The Clippers’ last season was tumultuous with the trade for Paul, the free-agent signing of Caron Butler, the amnesty claim on Chauncey Billups at the start of the season and a nearly revolving door of players during it. With the condensed schedule leaving almost no time for practice, it all had to come together on the fly.
The overhaul of the roster was nearly as drastic this season, with seven new faces.
The Clippers are hardly the only team to remake their roster, but, for some, the logic appears reasonable. The Lakers, for example, have acquired pieces that complement one another. The Celtics have filled Ray Allen’s role with Jason Terry and have improved their frontcourt depth drastically with Jeff Green, Darko Milicic, Jared Sullinger and Fab Melo, perhaps creating matchup problems for Miami.
The Clippers, though, seem less like a makeover and more like a laboratory experiment.
The two biggest gambits are their two biggest additions — Jamal Crawford and Odom.
Both are former NBA Sixth Man of the Year winners who could give the Clippers one of the NBA’s most dynamic second units, with havoc-wreaking guard Eric Bledsoe. But what can you count on from Crawford and Odom?
Odom, who went into a funk when he was dealt to Dallas last season, proclaimed himself a changed man when he was dealt to the Clippers. He backed out of an invitation to the United States Olympic team camp so he could focus on getting in shape.
Then he showed up out of shape and injured his knee. He is unsure when he’ll return.
He bristled after sitting out an exhibition win over the Lakers on Wednesday when he was asked if there had been something keeping him from being in shape.
“It makes no difference,” he said, before exiting the locker room.
Coach Vinny Del Negro said Odom was dealing with personal matters that the club was helping him work through, and that Odom — who could give them a gifted, personal big man that otherwise doesn’t exist behind Jordan and Griffin — is crucial to the team.

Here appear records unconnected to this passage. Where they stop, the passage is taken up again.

First-principles data

crystal; space group; theory; frequency of the lowest Γ-point optical mode (negative values denote imaginary frequencies) [cm⁻¹]
Sc₂GaAl₃N₆; Cm; SevenNet-l3i5 (machine-learned potential); 121.4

First-principles data

When HfMoN₂ in P6̄m2, No. 187 is calculated with DFT (PBE), the average DOS within approximately ±0.4 eV of the Fermi level is 0.552 states/eV per atom.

Simulation summary

| Compound | Symmetry | Case | Method | Result |
|---|---|---|---|---|
| LuZr2Si2 | P4/mbm | - | r2SCAN | net magnetization 0.11 Bohr magnetons per atom |
| Ca$_{3}$SnTe$_{4}$ | R$\bar{3}$m | - | r2SCAN | net magnetization 0.00 Bohr magnetons per atom |
| NaCrF$_{6}$ | R$\bar{3}$ | - | r2SCAN | theoretical band-gap energy 0.55 eV |
| LaAl(BO3)2 | R-3 | gap: HSE06, wavelength: 589, thickness: 500 | r2SCAN | theoretical E$_{P}$ at the smallest direct gap 0.01 eV |
| ordered Cs$_{0.5}$Na$_{0.5}$Sn | I4$_{1}$/acd | - | HSE06 | theoretical minimum vertical gap between the valence and conduction bands 1.38 eV |
| LaNiGa$_{3}$ | I4mm | - | r2SCAN | ΔE$_{f}$ -0.67 eV atom⁻¹ |
| CsFeCl4 | P21/c | - | r²SCAN+U+rVV10 | net magnetization 0.00 Bohr magnetons per atom |
| RbNaFeO(PO$_{4}$) | P2$_{1}$/m | - | r2SCAN | ΔE$_{f}$ -2.20 eV atom⁻¹ |
| Li3Nb3Se2S4 | P-62m | - | HSEsol | theoretical minimum vertical gap between the valence and conduction bands 1.76 eV; density 4.92 g/cm^3; decomposition energy (negative if stable) 91 meV per atom |
| Ni$_{6}$Ge$_{2}$B | P$\bar{6}$2m | - | r2SCAN | shear modulus μ 75.1 GPa; elastic modulus 201 GPa |
| NaLa$_{3}$ZnO$_{6}$ | R$\bar{3}$c | - | r²SCANh | volume 13.6 Å³/atom |
| Mg(SO$_{3}$F)$_{2}$·2H$_{2}$O | P2$_{1}$/c | - | r²SCAN+rVV10 | theoretical minimum vertical gap between the valence and conduction bands 6.44 eV |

Calculated properties

DFT (r2SCAN) predicts that Li2MnF6 in P-31c has a maximum atom-resolved spin moment of 2.778 Bohr magnetons.
DFT (LDA) gives Tl3Mg in P63/mmc (+1.5% uniaxial strain along [11-20]) (remark: doubtful) a N(E) within ~0.2 eV of E$_F$ of 0.449 states/eV per atom.
PBE+D3(BJ) predicts that Cd1 Hg1 Te2 in P$\bar{4}$m2 has a formation energy per atom of -0.20 eV atom⁻¹.
DFT (r2SCAN) gives Cs1 Pt2 S3 in R$\bar{3}$m a hole effective mass m$_h$* harmonically averaged over directions of 1.338 m_e.
DFT (PBE) gives O6 Se2 Ti1 Zr3 in Pm (at 3 gigapascals) (remark: doubtful) a conduction-band effective mass of 2.58 m_e.
DFT (r2SCAN) gives O8 Si1 Sn2 Ti1 in P3m1 a hole effective mass m$_h$* harmonically averaged over directions of 3.112 m_e.
DFT (r2SCAN) gives fcc molybdenum a N(E) within ~0.2 eV of E$_F$ of 1.168 states/eV per atom and an average Fermi velocity of 5.582 10⁵ m/s.
DFT (PBEsol) gives La2 O6 Sn1 Zn1 in Fm$\bar{3}$m a formation energy per atom of -2.45 eV atom⁻¹.
MACE-MPA-0 (machine-learned potential) gives H4 Na2 Ni1 O10 Se2 in P$\bar{1}$ (+2% (100) biaxial strain) a strain energy E$_s$ of 2.180 meV atom⁻¹ and a mean in-plane stress (negative in compression) of 1.490 GPa.
PBE+D3(BJ) gives Sb1 Se4 V1 in P6$_3$/mmc a mean atomic volume of 22.0 A^3/atom.
DFT (PBEsol) gives CaFe$_2$O$_4$ (calcium ferrite) in Cmcm (uniaxially strained by +2% along [001], zero transverse strain) a ⟨d$_{NN}$⟩ of 2.004 Å, a smallest first-neighbour distance of oxygen of 1.909 Å and a longest center-to-vertex distance in the O coordination polyhedron of 2.091 Å.
PBE0@PBE predicts that Ge2 Lu2 O5 in P$\bar{3}$m1 has a calculated lowest direct bandgap of 2.555 eV.
DFT (PBEsol) gives B2 NiZn a mean atomic volume of 11.5 A^3/atom. Measurements on it find a volume of 12.30 Å³/atom (diffraction).
revPBE predicts that InBi (indium bismuthide) in Immm has a N(E) within ~0.2 eV of E$_F$ of 0.437 states/eV per atom and an average Fermi velocity of 11.60 10⁵ m/s.
DFT (PBEsol) gives fluorite zirconium dioxide a calculated lowest direct bandgap of 3.770 eV. In the lab, ZrO2 (monoclinic, P21/c) shows a smallest direct gap of 5.3 eV (electron energy loss spectroscopy).
DFT (r2SCAN) gives ZrSi2O6 in C222 (at 4.5 GPa) a calculated lowest direct bandgap of 5.870 eV.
Computed values

According to SCAN, orthorhombic VWC2 in #25 (under biaxial strain of -4.5% in the (001) plane, other dimensions fixed) has a calculated band gap of 0.00 eV.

{"formula": "Li2CuBiS4", "sg": "I-42m", "xc": "r²SCAN", "remark": "doubtful: the cell and its end members may not have kept one structure", "ΔE_mix vs. I-42m Cu3BiS4 and I-42m Li3BiS4 [meV/atom]": 11.41}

“We need him, and he knows it,” Del Negro said. “I have all the confidence that he’s doing everything he can to get to the level he needs to be at for us.”

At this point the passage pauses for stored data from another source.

DFT results

compound; symmetry; theory; remark; result; measured
orthorhombic manganese cobalt germanide Mn₂CoGe₂; Pmma; r2SCAN; -; "FM stabilisation energy with both spin configurations on a common structure 50.2 meV per magnetic atom; change in E_AFM − EFM per 1% volume expansion -1.69 meV per magnetic atom; volume expansion with ferromagnetically aligned spins relative to antiferromagnetically aligned spins -1.05 %; FM/AFM ratio of local magnetic moment magnitudes 1.02"; -
Rh2Pt6B; P63/mmc; r2SCAN; -; volume per atom 14.1 Å³/atom; -
hexagonal iron antimonide Fe₃Sb; P6₃/mmc; PBE; -; magnetic moment 1.87 μB per atom; -
tetragonal CLaMo₂Si₂; P4/mmm; r2SCAN; -; bulk modulus B0 174 GPa; -
tetragonal U-Fe-Ni-Rh compound UFeNiRh₄; P4/mmm; PBE; -; "largest atom-resolved magnetic moment 3.03 μ_B; μ_0M_s 0.43 T; absolute DOS spin polarization at EF 42 %; energy gain of the FM state over the most stable alternative spin configuration 28 meV per magnetic atom"; -
monoclinic lithium tin oxide Li₂Sn₃O₇; C2/m; r²SCAN+rVV10; -; volume per atom 11.8 Å³/atom; -
trigonal lanthanum thorium oxide La₂Th₃O₉; P-3m1; PBE; -; volume per atom 15.4 Å³/atom; -
monoclinic tantalum vanadium carbide Ta₄VC₅; C2/m; r²SCAN+rVV10; -; formation energy from the elements -0.68 eV per atom; -
tetragonal cesium iron bromide Cs₃FeBr₅; I4/mcm; r²SCAN+U; the magnetic order is undecided; "largest atom-resolved magnetic moment 3.55 μ_B; μ_0M_s 0.13 T; energy gain of the FM state over the most stable alternative spin configuration 0.0 meV per magnetic atom"; -
orthorhombic lithium beryllium nitride LiBeN; Pnma; an optimally tuned hybrid (PBE-based); -; "calculated energy difference ΔEg between the smallest direct and fundamental band gaps using the optimally tuned (OT) hybrid 0.12 eV; tuned short-range exact-exchange mixing parameter 27.5 %; spread Ω of the Wannier function used in the optimal tuning 1.37 Å²"; -
SrCuF4; I4/mcm; PBE; -; volume per atom 14.8 Å³/atom; volume 14.16 Å³/atom (diffraction)
tetragonal Ta-Os-Cu compound Ta₅Os₂Cu; I4/mmm; PBE; -; magnetic moment 0.00 μB per atom; -
CsInF3; Fm-3m; r2SCAN; -; "volumetric mass density 4.88 g/cm^3; energy above the convex hull of competing phases 6 meV atom⁻¹; atomization energy per atom 3.87 eV per atom"; -
orthorhombic O₅SSi; I2₁2₁2₁; HSE06; -; formation energy from the elements -1.87 eV per atom; -
orthorhombic caesium tetrachlorogallate (CsGaCl₄); Ccce; PBE; -; formation energy from the elements -1.58 eV per atom; -
orthorhombic anhydrous lithium hydroxide (LiOH); Ama2; r²SCAN+rVV10; -; calculated band-gap energy 5.32 eV; -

SrCoAs2O7 (P21/c) was studied in HSE06, where its electronic permittivity equals 3.00, its refractive index equals 1.73, its birefringence equals 0.015, its reflectance below the gap equals 0.072 and its electronic polarisability equals 14.5 Å³ per formula unit.
rubidium trimolybdate (C2/c) was studied in r2SCAN, where its electron Frohlich coupling equals 15.7, its hole Frohlich coupling equals 12.0 and its mean longitudinal polar phonon equals 37 meV.
CdVO3Cl (Pnma) (at a temperature of 300 K) was studied in r2SCAN, where its median speed (heat carriers along the best direction) equals 2.2 km/s and its median lifetime (heat carriers along the best direction) equals 0.91 ps.
Within r2SCAN, InAs3O9 (Cc) (remark: signs depend on the cell's orientation) is found to have an ions' part of the Pockels coefficient (r23) of -0.58 pm/V, an ions' part of the Pockels coefficient (r42) of -0.27 pm/V, an ions' part of the Pockels coefficient (r33) of 0.24 pm/V, an ions' part of the Pockels coefficient (r11) of -0.40 pm/V, an ions' part of the Pockels coefficient (r13) of 0.22 pm/V and an ions' part of the Pockels coefficient (r51) of 0.14 pm/V.
Within r2SCAN, RbLaF4 (Pnma) (at a temperature of 300 K) is found to have a frequency below which heat is carried in 100 nm grains (50%) of 54 cm-1 and a frequency below which heat is carried in 100 nm grains (90%) of 145 cm-1.
Within HSE06+SOC, chalcopyrite In0.5Al0.5As is found to have a undoped Seebeck coefficient (a, 900 K) of -600 μV/K and a undoped Seebeck coefficient (c, 900 K) of -573 μV/K.
Ag2InGaTe4 (I-4) was studied in HSE06+SOC, where its undoped Seebeck coefficient (a, 600 K) equals -518 μV/K, its undoped Seebeck coefficient (a, 900 K) equals -332 μV/K, its undoped Seebeck coefficient (c, 600 K) equals -499 μV/K and its undoped Seebeck coefficient (c, 900 K) equals -325 μV/K.
Cu2AlBS4 (I-4) was studied in r2SCAN, where its band gap's slope at 300 K (by thermal expansion) equals 0.12 meV/K, its band gap's zero point shift (by thermal expansion) equals 24 meV and its band gap's shift at 300 K (by thermal expansion) equals 47 meV.
Within r2SCAN, Rh2CoSn (I4/mmm) is found to have a thermal expansion at 300 K (a) of -1.3 ppm/K, a thermal expansion at 300 K (b) of -1.3 ppm/K and a thermal expansion at 300 K (c) of 61.0 ppm/K.
Within r2SCAN+U and HSE06, spinel cadmium manganite is found to have an electronic permittivity of 4.62, an ionic permittivity of 6.75, a refractive index of 2.15, a birefringence of 0.237, a reflectance below the gap of 0.133 and an electronic polarisability of 11.0 Å³ per formula unit.
KBiP2Se6 (P21) was studied in r2SCAN and r2SCAN+rVV10 (remark: signs depend on the cell's orientation), where its electrons' part of the Pockels coefficient (r22) equals -4.30 pm/V, its electrons' part of the Pockels coefficient (r12) equals -0.57 pm/V, its electrons' part of the Pockels coefficient (r61) equals -0.51 pm/V, its electrons' part of the Pockels coefficient (r52) equals 0.44 pm/V, its electrons' part of the Pockels coefficient (r41) equals 0.41 pm/V and its electrons' part of the Pockels coefficient (r43) equals 0.31 pm/V.
Mn2(SO4)(OH)2 (C2/c) was studied in r2SCAN+U, where its highest phonon frequency equals 3683 cm-1, its highest longitudinal phonon frequency at gamma equals 3683 cm-1, its mean phonon frequency equals 660 cm-1, its Debye temperature of the mean phonon frequency equals 1267 K, its widest phonon gap equals 2461 cm-1 and its zero point energy equals 122.8 meV/atom.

Meanwhile, Crawford has drawn criticism since he revealed last week that this was the first offseason during his 13-year career that he spent doing drill work to refine his game.
“People acted like I’m laying around on the couch,” said Crawford, 32, who signed a four-year deal. “But I’m in the gym all the time, for like 10 hours a day — that’s how I’ve trained instead of using cones. This year, I did both. Playing the game is different. I know guys who knock down 40 shots in a row in practice, but in games they struggle with their shots.”
If the Clippers are fortunate, Crawford’s new-found awareness of the game’s finer points might translate to an improved shot selection and an interest in playing defense.
Beyond that there is 40-year-old Grant Hill, who is likely to join the 36-year-old Billups, who is recovering from a ruptured Achilles tendon, on the bench for the season opener. The one seemingly solid commodity the Clippers picked up is Willie Green, who should give them a dependable shooter and ball mover off the bench.
The reality is that if the Clippers do build on the improvement of last season, it will largely come on the backs of their two stars. A year of familiarity with Paul should benefit everyone as should a real training camp. And Griffin’s diligent work on his perimeter game in the offseason made it look Wednesday night as if he and Pau Gasol will be the NBA’s best power forwards, with Kevin Love hurt.
Whether Butler shedding 15 pounds will translate to a better second season, whether Jordan has matured enough to finish games and whether Bledsoe’s disruptive defense demands he be on the court are the types of speculative questions — along with the impact of Odom and Crawford — that typically greet the Clippers.
Their place in the Western Conference hierarchy may have changed, but by returning to the shadows and crossing their fingers that all the changes work out, not everything that is normal for the Clippers feels so new.